At one point during her childhood, Kelly Fuiks (now Leadbetter) thought she might win a gold medal throwing a stick instead of using one. Fuiks appeared in Sports Illustrated’s Faces in the Crowd on March 20, 1972, for setting a national 12-13 age-group record in the javelin at 127 feet, 3 inches. But Fuiks, who grew up in Phoenix, discovered golf at 14 and became a high school champion, earning a scholarship to Arizona State University. In 1977, she claimed the inaugural U.S. Women’s Amateur Public Links Championship at Yahara Hills Golf Course in Madison, Wis., defeating Kathy Williams, 1 up, in the championship match. She successfully defended her title in 1978 at Myrtlewood Golf Club (Palmetto Course) in Myrtle Beach, S.C., with a 5-and-4 win over Diana Schwab. Fuiks turned pro in 1981, where she met her husband, renowned golf instructor David Leadbetter. The two were married in 1983 and have three children: Andy, Hally and James. Fuiks played on the LPGA Tour from 1981-83 and again in 1987 before becoming a stay-at-home mom. She is now a golf instructor, focusing on the short game.
What’s it like to be the first champion of a USGA event?
I remember my boyfriend saying to me, You’re going to be the first one on that trophy. One funny story is that my daughter, Hally, started out as a Razorback at the University of Arkansas. And Emily Tubert won the Public Links a couple of years ago (2010) and one of the members [of the school’s golf club] bought a replica of the trophy with the names [of the champions] on it. So, the first thing I see when I go into the Arkansas clubhouse is this trophy with my name on it.
What do you remember most about the titles?

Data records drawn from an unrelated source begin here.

Relaxed structures: TiSi3C4

One point defect at a time was put into TiSi3C4: C vacancy (site 1 of 4); H interstitial; Cu interstitial. The perfect cell has 32 atoms. Its lattice was held, and the atoms relaxed.

A neutral C vacancy (site 1 of 4) in TiSi3C4 (R3m), 32-atom cell, spin-polarized, relaxed in PBEsol (GPAW):
{"group": "R3m", "cell": {"a": 6.256, "c": 31.176}, "sites": [["C", "3a", 0, 0, 0.2489], ["C", "3a", 0, 0, 0.5017], ["C", "3a", 0, 0, 0.755], ["C", "9b", 0.0001, 0.5, 0.5018], ["C", "9b", 0.0035, 0.5017, 0.9957], ["C", "9b", 0.0095, 0.5047, 0.754], ["C", "9b", 0.1682, 0.3365, 0.5831], ["Si", "3a", 0, 0, 0.3097], ["Si", "3a", 0, 0, 0.5632], ["Si", "3a", 0, 0, 0.815], ["Si", "9b", 0.0014, 0.5007, 0.8145], ["Si", "9b", 0.0057, 0.5029, 0.3111], ["Si", "9b", 0.1671, 0.3341, 0.8959], ["Ti", "3a", 0, 0, 0.056], ["Ti", "9b", 0.1667, 0.3334, 0.3956]]}

A neutral H interstitial in TiSi3C4 (R3m), 32-atom cell, spin-polarized, relaxed in PBEsol (GPAW):
33
Lattice="3.1278 5.4176 0 3.1278 -5.4176 0 0 -3.6117 -10.3921" pbc="T T T"
C 1.626 -6.339 -10.239
C 0.062 -3.631 -10.206
C 3.188 -3.63 -10.197
C 1.625 -0.923 -10.197
Si 3.183 -5.441 -9.636
Si 1.621 -2.73 -9.627
Si 4.752 -2.728 -9.636
Si 3.189 -0.02 -9.636
C 3.176 -5.444 -7.728
C 1.614 -2.735 -7.716
C 4.742 -2.731 -7.724
C 3.181 -0.027 -7.724
Si 3.176 -7.245 -7.124
Si 1.617 -4.544 -7.124
Si 4.739 -4.542 -7.127
Si 3.178 -1.831 -7.117
C 1.616 -4.549 -5.226
C 0.043 -1.826 -5.226
C 3.173 -1.834 -5.218
C 1.606 0.873 -5.223
Si 3.185 1.784 -4.668
Si 3.164 -3.637 -4.599
Si 1.608 -0.941 -4.599
Si 4.73 -0.935 -4.591
H 2.025 1.114 -2.845
C 3.034 1.697 -2.778
C 3.115 -3.654 -2.714
C 1.568 -0.975 -2.714
C 4.711 -0.947 -2.703
Ti 3.142 -5.464 -1.879
Ti 1.515 -2.792 -1.923
Ti 4.649 -2.71 -1.858
Ti 3.152 -0.118 -1.858

A neutral Cu interstitial in TiSi3C4 (R3m), 32-atom cell, relaxed in PBEsol (GPAW):
{"group": "R3m", "cell": {"a": 6.256, "c": 31.176}, "sites": [["C", "3a", 0, 0, 0.2486], ["C", "3a", 0, 0, 0.5023], ["C", "3a", 0, 0, 0.7525], ["C", "3a", 0, 0, 0.9954], ["C", "9b", 0.0018, 0.5009, 0.5018], ["C", "9b", 0.0051, 0.5025, 0.9946], ["C", "9b", 0.0079, 0.5039, 0.7571], ["C", "9b", 0.1672, 0.3343, 0.5812], ["Cu", "3a", 0, 0, 0.6854], ["Si", "3a", 0, 0, 0.3104], ["Si", "3a", 0, 0, 0.5625], ["Si", "3a", 0, 0, 0.8139], ["Si", "9b", 0.0013, 0.5006, 0.8163], ["Si", "9b", 0.167, 0.334, 0.8953], ["Si", "9b", 0.1732, 0.3464, 0.6409], ["Ti", "3a", 0, 0, 0.0628], ["Ti", "9b", 0.0199, 0.5099, 0.065]]}

Relaxed structures: MoSTe

In MoSTe, one S atom in 8 was replaced by As, Se or Br. All runs used one cell of 24 atoms, in which the atoms and the lattice relaxed.

As substituting for S in MoSTe (P-3m1), 1 in 8, relaxed in PBE+D3(BJ) (GPAW):
{"group": "P3m1", "cell": {"a": 6.658, "c": 12.811}, "sites": [["As", "1a", 0, 0, 0.9007], ["Mo", "1a", 0, 0, 0.2258], ["Mo", "1b", "1/3", "2/3", 0.7747], ["Mo", "3d", 0.3374, 0.1687, 0.7745], ["Mo", "3d", 0.5001, 0.0001, 0.2243], ["S", "1b", "1/3", "2/3", 0.11], ["S", "3d", 0.0001, 0.5001, 0.8879], ["S", "3d", 0.331, 0.1655, 0.1103], ["Te", "1a", 0, 0, 0.6292], ["Te", "1b", "1/3", "2/3", 0.373], ["Te", "3d", 0.0017, 0.5008, 0.6247], ["Te", "3d", 0.3338, 0.1669, 0.3738]]}

Se substituting for S in MoSTe (P-3m1), 1 in 8, relaxed in PBE+D3(BJ) (GPAW):
{"group": "P3m1", "cell": {"a": 6.645, "c": 12.959}, "sites": [["Mo", "1a", 0, 0, 0.227], ["Mo", "1b", "1/3", "2/3", 0.7717], ["Mo", "3d", 0.0002, 0.5001, 0.2271], ["Mo", "3d", 0.3374, 0.1687, 0.7718], ["S", "1b", "1/3", "2/3", 0.1128], ["S", "3d", 0.0003, 0.5001, 0.8859], ["S", "3d", 0.3339, 0.1669, 0.1131], ["Se", "1a", 0, 0, 0.8982], ["Te", "1a", 0, 0, 0.6275], ["Te", "1b", "1/3", "2/3", 0.374], ["Te", "3d", 0.0005, 0.5002, 0.6243], ["Te", "3d", 0.3331, 0.1665, 0.374]]}

Br substituting for S in MoSTe (P-3m1), 1 in 8, spin-polarized, relaxed in PBE+D3(BJ) (GPAW):
{"group": "P3m1", "cell": {"a": 6.642, "c": 12.986}, "sites": [["Br", "1a", 0, 0, 0.9017], ["Mo", "1a", 0, 0, 0.2269], ["Mo", "1b", "1/3", "2/3", 0.7706], ["Mo", "3d", 0.0001, 0.5, 0.2272], ["Mo", "3d", 0.346, 0.173, 0.772], ["S", "1b", "1/3", "2/3", 0.1133], ["S", "3d", 0.0015, 0.5007, 0.8857], ["S", "3d", 0.3344, 0.1672, 0.1136], ["Te", "1a", 0, 0, 0.6289], ["Te", "1b", "1/3", "2/3", 0.3743], ["Te", "3d", 0.3329, 0.1664, 0.3743], ["Te", "3d", 0.5003, 0.0005, 0.622]]}

Relaxed structures: SrZrPd4Ga4

In SrZrPd4Ga4, every Ga atom was replaced by Al or Si. Each began in the structure of SrZrPd4Ga4, and the atoms and the lattice relaxed within its symmetry.

SrZrPd4Al4 (P4mm), held on the lattice of SrZrPd4Ga4, relaxed in PBE (VASP):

I was really excited. My mom and dad were from Wisconsin originally, so it was really neat that a lot of my family could be out watching when they had the first event at Yahara Hills. At that time, I don’t think I was the best player in the field, but I was very competitive and I was able to win my matches. The second one, I was a little better player. I had this caddie who was really awesome. He was from the area. He was over 60 years old, so he used a pull cart. I was the only player in the field with their caddie pulling clubs on a cart.
Was there a particular match that stood out?
In the first [WAPL], I won on the last hole. She [Williams] made a bogey and I made a par. In the second one, I had a semifinal match that went [to the 18th hole] and I was playing against a really good player, Sarah LeVeque. In the final match, I played Diana Schwab. Years later, she got paired with my daughter in the  SALLY (South Atlantic Ladies Amateur). I went to watch my daughter play with the same gal I had beaten 30-plus years ago. That was fun to see what she was doing. I remember [in that final match] hitting my ball from a water hazard over the green and down in this hollow, but I was really great at getting the ball up and down. I hit it to within a foot and she gave it to me and I won, 5 and 4.
How did you transition from the javelin to golf?
I had read the book, This Life I’ve Led, by Babe Didrikson Zaharias. She was my idol and I saw how she went from being in the Olympics [in track & field] to playing golf. It’s funny because none of my family played golf. I was 14 or 15 when I first started. I hated golf at first, because you would shoot 100 and the repetitiveness of it all as far as blisters [on your hand]. But then I got the bug after three months. I got better. As a freshman at Arizona State, I won a couple of tournaments.
What made you such a good player?
I was competitive. And I was a good putter. My boyfriend [at the time] was a good putter, too. We would just putt for hours. I never really played junior tournaments. I wasn’t groomed. I had so much to learn. I just set my mind one match at a time and came through it all.
As a WAPL champion, you received an exemption into that year’s U.S. Women’s Open at Hazeltine National Golf Club in Edina, Minn. What was that experience like?
I played a practice round with Nancy Lopez the year she finished second [to Hollis Stacy]. And she was telling me, Kelly, I don’t think you want to take the ball out of the hole with your putter. This is how raw I was with the game. I grew up on Papago Golf Course [in Phoenix]. I was definitely a public-course player.
What kind of confidence did you glean from the WAPL victories?
It kept me in the game. I finished school, turned pro, got my [LPGA] Tour card and met my husband.